Australian engineer Daniel Brown has been experimenting with overhangs, the bane of 3D printer operators worldwide. It looks like he’s managed to overcome them.
But first, what’s the deal with overhangs? They are geometric shapes in a 3D model that have no material underneath them, making layer-based 3D printing challenging. Most personal 3D printers must print “support” structures underneath to prevent the overhangs from immediately collapsing during printing.
Some overhangs are tolerable, though. You can often safely 3D print overhangs with as much as a 45 degree angle overhang without issue. More than that and you’re asking for trouble, which in this case means droopy filament strands.
Brown did an experiment to see how much overhang is really possible on a MakerBot Replicator. By progressively increasing the angle one could see where a failure occurs. However, it appears from the images above that he was able to tip the column to a mere ten degrees from horizontal.

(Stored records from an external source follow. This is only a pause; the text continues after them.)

Computed properties of In3GaTe10 (Cm)

In3GaTe10 was built from In2Te5 (Cc) by replacing 25% of the In by Ga in an ordered pattern.

Structure relaxed by r2SCAN+D3(BJ) in our DFT code. Also run on that structure: the hybrid HSE06+D3(BJ) (VASP). Relaxed separately: rVV10 (our DFT code).

Computing times, on virtual CPUs of a shared AMD EPYC server
Method | k-points | One run
r2SCAN+D3(BJ) (our DFT code) | 6×6×2 | 1.7 min on 2 CPUs
rVV10 (our DFT code) | 6×6×2 | 94 s on 2 CPUs
SCAN (VASP) | 6×6×2 | not given
mTASK (VASP) | 6×6×2 | not given
revPBE0 (VASP) | 3×3×1 | not given
HSE06+D3(BJ) (VASP) | 3×3×1 | not given
One run is the wall time to compute the 14-atom cell from scratch, at fixed geometry with those k-points, plus any analysis of its bands, orbitals and charges, which differs between methods.

Spin-orbit coupling is left out of the properties listed below, though the crystal holds Te.

Property | Method and value
Band gap (eV) | r2SCAN+D3(BJ) gives 0.98, HSE06+D3(BJ) gives 1.25, rVV10 gives 0.60
Formation energy (eV/atom) | r2SCAN+D3(BJ) gives −0.300, rVV10 gives −0.191
Volume per atom (Å³) | r2SCAN+D3(BJ) gives 34.47, rVV10 gives 35.31
Bulk modulus (GPa) | rVV10 gives 21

The result is not quite perfect, as you can see some very slight blurbs on the bottom of the ten-degree column. But the result is very impressive nonetheless.
We suspect this extreme success has something to do with the overall geometry of the particular model being printed. Brown says:
What I think allowed this actually was the cross section of the part, that is a circular column, slanted therefore the maximum overhang only exists at the furthest point of the structure while it seemed to be held in place by the sides which comparatively we not overhanging at all.
Regardless of how it was accomplished, we’re definitely taking a much more aggressive stance on overhang angles from now on.